**What you have to do**
Please copy out the entries below exactly, beginning with the line that contains "vacuum 5.07 eV" and ending with the line that contains "When Mo(CH₃)Cl* →", and include nothing outside that span.

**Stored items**
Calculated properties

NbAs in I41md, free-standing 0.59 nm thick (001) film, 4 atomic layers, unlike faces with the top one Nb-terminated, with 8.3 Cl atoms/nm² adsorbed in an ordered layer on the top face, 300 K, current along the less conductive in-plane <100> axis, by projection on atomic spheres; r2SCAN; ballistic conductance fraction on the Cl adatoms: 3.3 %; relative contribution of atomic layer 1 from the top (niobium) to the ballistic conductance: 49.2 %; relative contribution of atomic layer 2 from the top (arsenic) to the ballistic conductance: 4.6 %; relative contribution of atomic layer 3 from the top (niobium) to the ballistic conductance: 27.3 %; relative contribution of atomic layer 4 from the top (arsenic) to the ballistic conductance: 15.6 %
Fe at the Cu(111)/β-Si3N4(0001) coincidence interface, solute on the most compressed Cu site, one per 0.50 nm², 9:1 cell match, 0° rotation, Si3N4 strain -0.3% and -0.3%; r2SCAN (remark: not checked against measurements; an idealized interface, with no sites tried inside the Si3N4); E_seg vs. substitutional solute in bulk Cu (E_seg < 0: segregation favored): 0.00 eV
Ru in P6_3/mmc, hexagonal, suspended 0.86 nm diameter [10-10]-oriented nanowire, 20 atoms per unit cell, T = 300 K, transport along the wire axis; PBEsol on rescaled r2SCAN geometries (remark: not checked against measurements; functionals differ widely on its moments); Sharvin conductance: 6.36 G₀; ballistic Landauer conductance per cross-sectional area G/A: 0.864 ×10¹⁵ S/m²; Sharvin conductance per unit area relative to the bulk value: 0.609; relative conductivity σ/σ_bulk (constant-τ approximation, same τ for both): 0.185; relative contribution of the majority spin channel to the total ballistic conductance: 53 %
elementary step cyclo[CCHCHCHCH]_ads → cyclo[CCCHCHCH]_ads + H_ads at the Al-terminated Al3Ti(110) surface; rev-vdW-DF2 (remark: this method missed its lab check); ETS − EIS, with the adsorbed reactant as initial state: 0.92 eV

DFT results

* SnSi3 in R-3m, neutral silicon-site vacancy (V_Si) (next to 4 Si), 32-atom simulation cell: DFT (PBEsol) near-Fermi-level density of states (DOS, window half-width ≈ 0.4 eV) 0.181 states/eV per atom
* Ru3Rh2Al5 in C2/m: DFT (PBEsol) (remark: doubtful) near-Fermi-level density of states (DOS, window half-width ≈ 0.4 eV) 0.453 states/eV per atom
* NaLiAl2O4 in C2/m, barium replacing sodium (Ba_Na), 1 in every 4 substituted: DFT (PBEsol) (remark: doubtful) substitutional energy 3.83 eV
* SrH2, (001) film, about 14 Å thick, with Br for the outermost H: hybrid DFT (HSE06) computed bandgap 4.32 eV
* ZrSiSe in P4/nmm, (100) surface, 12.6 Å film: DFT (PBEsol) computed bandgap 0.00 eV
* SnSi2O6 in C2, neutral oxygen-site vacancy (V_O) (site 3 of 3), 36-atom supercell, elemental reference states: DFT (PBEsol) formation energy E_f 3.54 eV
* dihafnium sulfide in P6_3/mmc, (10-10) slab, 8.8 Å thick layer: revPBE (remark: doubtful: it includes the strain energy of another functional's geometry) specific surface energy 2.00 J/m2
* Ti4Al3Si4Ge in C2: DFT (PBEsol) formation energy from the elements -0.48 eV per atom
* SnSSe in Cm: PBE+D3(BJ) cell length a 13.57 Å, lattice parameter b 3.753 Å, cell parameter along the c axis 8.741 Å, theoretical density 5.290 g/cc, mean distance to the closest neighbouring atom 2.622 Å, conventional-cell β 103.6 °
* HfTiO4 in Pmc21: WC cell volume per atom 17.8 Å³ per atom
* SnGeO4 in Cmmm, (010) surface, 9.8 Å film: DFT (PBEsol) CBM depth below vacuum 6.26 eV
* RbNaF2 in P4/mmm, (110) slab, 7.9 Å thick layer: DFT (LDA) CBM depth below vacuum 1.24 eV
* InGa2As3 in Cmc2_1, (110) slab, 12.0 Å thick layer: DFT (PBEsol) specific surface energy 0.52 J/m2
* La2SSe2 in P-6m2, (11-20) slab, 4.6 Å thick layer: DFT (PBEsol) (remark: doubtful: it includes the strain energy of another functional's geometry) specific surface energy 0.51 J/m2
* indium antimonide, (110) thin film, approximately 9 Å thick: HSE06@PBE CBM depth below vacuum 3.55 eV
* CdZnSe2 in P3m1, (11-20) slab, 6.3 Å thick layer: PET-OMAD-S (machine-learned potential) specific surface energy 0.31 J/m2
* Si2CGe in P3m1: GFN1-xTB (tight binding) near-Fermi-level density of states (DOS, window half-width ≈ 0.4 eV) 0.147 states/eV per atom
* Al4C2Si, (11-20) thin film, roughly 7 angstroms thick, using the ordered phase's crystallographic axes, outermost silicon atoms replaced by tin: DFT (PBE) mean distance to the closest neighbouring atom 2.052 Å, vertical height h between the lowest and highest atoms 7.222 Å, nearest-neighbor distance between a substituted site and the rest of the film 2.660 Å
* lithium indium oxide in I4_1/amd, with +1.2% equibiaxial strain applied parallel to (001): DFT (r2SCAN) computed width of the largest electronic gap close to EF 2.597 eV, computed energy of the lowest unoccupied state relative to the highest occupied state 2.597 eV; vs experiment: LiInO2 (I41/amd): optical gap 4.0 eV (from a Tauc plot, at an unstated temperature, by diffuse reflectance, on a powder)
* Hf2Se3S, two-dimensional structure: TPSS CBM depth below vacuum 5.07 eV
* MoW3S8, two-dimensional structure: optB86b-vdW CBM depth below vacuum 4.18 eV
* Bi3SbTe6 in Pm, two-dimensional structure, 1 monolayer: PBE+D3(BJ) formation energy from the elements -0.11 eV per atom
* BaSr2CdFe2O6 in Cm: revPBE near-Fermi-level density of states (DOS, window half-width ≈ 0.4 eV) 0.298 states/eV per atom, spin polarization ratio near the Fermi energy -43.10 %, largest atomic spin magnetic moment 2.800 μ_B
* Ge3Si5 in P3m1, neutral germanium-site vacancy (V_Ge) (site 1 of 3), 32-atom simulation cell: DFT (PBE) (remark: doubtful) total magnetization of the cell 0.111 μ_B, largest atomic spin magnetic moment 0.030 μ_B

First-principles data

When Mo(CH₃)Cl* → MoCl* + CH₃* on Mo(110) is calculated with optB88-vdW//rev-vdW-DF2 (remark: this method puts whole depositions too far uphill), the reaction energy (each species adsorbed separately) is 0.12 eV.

...

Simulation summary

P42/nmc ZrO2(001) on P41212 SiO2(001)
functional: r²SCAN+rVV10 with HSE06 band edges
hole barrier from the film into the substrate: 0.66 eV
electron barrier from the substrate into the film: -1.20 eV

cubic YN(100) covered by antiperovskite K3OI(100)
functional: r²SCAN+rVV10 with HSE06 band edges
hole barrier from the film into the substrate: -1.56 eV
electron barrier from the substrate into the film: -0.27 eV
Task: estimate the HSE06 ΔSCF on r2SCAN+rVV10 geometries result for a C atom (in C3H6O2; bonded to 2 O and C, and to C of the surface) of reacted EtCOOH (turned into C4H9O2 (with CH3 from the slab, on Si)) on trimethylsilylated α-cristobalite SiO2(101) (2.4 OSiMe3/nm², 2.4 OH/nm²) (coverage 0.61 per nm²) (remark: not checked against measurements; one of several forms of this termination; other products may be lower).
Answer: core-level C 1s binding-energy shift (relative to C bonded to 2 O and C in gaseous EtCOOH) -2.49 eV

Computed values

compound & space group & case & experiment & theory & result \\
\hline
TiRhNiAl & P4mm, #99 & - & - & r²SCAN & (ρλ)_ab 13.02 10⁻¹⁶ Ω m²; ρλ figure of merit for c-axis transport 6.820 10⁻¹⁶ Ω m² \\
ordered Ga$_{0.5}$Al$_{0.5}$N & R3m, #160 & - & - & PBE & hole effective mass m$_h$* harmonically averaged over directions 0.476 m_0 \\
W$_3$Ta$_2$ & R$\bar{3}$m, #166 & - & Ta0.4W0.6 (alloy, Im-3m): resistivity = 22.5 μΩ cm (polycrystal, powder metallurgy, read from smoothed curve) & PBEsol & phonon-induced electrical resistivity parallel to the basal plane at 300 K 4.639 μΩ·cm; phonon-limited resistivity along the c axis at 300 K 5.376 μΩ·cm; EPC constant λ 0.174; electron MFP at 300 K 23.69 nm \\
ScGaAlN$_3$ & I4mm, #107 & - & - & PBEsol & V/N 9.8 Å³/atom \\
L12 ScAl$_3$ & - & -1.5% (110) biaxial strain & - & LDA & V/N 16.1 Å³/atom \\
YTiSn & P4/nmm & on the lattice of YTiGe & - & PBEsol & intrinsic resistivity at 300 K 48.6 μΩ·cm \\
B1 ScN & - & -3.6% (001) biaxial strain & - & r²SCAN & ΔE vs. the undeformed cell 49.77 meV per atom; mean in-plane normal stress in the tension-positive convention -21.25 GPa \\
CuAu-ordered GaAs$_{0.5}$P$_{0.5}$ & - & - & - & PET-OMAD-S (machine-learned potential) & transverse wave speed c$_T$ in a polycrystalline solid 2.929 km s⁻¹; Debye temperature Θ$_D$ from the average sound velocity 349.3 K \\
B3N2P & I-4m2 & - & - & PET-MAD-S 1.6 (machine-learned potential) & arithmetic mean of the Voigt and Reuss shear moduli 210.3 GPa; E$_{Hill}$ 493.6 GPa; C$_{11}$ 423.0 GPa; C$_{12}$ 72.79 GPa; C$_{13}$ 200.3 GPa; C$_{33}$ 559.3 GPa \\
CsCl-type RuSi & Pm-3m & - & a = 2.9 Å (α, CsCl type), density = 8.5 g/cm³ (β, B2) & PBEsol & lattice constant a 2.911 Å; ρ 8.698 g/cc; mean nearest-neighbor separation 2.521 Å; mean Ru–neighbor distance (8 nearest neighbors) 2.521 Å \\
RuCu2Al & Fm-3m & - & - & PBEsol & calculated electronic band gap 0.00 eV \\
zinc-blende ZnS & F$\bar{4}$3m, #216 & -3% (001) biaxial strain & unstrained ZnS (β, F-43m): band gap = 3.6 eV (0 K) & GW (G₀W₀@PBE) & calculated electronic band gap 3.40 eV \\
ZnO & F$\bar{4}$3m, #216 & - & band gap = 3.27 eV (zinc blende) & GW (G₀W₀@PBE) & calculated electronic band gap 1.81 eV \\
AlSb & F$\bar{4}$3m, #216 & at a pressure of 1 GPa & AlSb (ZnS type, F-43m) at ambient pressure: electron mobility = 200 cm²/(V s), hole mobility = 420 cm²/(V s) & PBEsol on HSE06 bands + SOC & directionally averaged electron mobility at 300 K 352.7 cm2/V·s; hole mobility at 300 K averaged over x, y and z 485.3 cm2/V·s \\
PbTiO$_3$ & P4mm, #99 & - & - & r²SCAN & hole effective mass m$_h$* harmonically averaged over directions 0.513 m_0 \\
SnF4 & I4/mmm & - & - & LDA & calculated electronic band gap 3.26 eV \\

**Result below**
* Hf2Se3S, two-dimensional structure: TPSS CBM depth below vacuum 5.07 eV
* MoW3S8, two-dimensional structure: optB86b-vdW CBM depth below vacuum 4.18 eV
* Bi3SbTe6 in Pm, two-dimensional structure, 1 monolayer: PBE+D3(BJ) formation energy from the elements -0.11 eV per atom
* BaSr2CdFe2O6 in Cm: revPBE near-Fermi-level density of states (DOS, window half-width ≈ 0.4 eV) 0.298 states/eV per atom, spin polarization ratio near the Fermi energy -43.10 %, largest atomic spin magnetic moment 2.800 μ_B
* Ge3Si5 in P3m1, neutral germanium-site vacancy (V_Ge) (site 1 of 3), 32-atom simulation cell: DFT (PBE) (remark: doubtful) total magnetization of the cell 0.111 μ_B, largest atomic spin magnetic moment 0.030 μ_B

First-principles data

When Mo(CH₃)Cl* → MoCl* + CH₃* on Mo(110) is calculated with optB88-vdW//rev-vdW-DF2 (remark: this method puts whole depositions too far uphill), the reaction energy (each species adsorbed separately) is 0.12 eV.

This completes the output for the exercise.